Key Focus Areas: Text Pre-processing, NER, POS Tagging, Spelling Corrections

Module 2: Text Representation
Text can't be consumed directly by downstream machine learning and deep learning models since they are at heart math-based models. The key focus of this module will be to cover both traditional statistical based methodologies and newer representation learning based methodologies which use deep learning to represent text data including bag of words, n-grams, word embeddings, universal embeddings and contextual embeddings.
Key Focus Areas: Count-based Representations (Bag of Words, N-grams, TF-IDF), Similarity, Topics, Word Embeddings (Word2Vec, GloVe, FastText), Universal Embeddings, Contextual Embeddings (Transformers)

Module 3: NLP Application (Machine Learning \ Deep Learning)
We will look at several popular applications of NLP in this module and go through hands-on examples. This includes movie recommendation systems using similarity, topic modeling analysis on research papers, summarizing text documents, language translation, text classification and sentiment analysis
Key Focus Areas: Topic Models, Similarity \ Information Retrieval, Summarization (TextRank \ Transformers), Language Translation (seq2seq \ attention), Classification (machine learning & deep learning models)

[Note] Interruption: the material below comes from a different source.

adsorbate-free Ru (0001) facet, Cl atom (in C10H10ClHf; bonded to Hf, and to Ru of the surface) of reacted HfCp2Cl2 (split into C10H10ClHf (on Ru) and Cl (on Ru)), coverage 0.99 per nm² by PBEsol ΔSCF on r2SCAN+rVV10 geometries (remark: not checked against measurements; other products may be lower) → core-level Cl 2p3/2 binding-energy shift (relative to Cl bonded to Hf in gaseous HfCp2Cl2, after adding the adsorbate-free surface's work function) -0.07 eV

Module 4: NLP Applications with Deep Transfer Learning
We finally dive into some of the latest and best advancements which have happened in the last few years in the world of NLP, thanks to deep transfer learning. We will cover a deep conceptual understanding of the transformer architecture and look at some hands-on examples of text classification and multi-task NLP using transformers where we look at solving NER, Q&A, sentiment analysis, summarization, translation using effective constructs like the transformers pipeline.
Key Focus Areas: Text Classification (with pre-trained embeddings, universal sentence encoders and transformers), Multi-task NLP with transformer pipelines (sentiment analysis, NER, text generation, summarization, question-answering, translation). Fine-tuning\training transformers (tips \ guidelines)

Background Knowledge
Skills: Basic understanding of Machine Learning, Deep Learning (though we will cover some essentials)
Tools \ Languages: Python, Tensorflow\Keras\PyTorch, Scikit-Learn (Basics)


Anuj is a seasoned Machine Learning leader, having incubated and led multiple ML teams. During his career, he has worked in academia, early stage startups as well as Fortune 100. He has successfully led efforts for building commercially viable products in a wide spectrum of verticals and functions. He has authored over a dozen research papers and patents.

Anuj is a major speaker at various international forums. He has delivered technical talks, bootcamps and participated in panel discussions at prestigious forums like ODSC, Anthill inside, PyData DC, Fifth Elephant, ICDCN, PODC, to name a few. He was Co-editor of “Anthill inside 2018”. He is a well-known name in the Machine Learning ecosystem.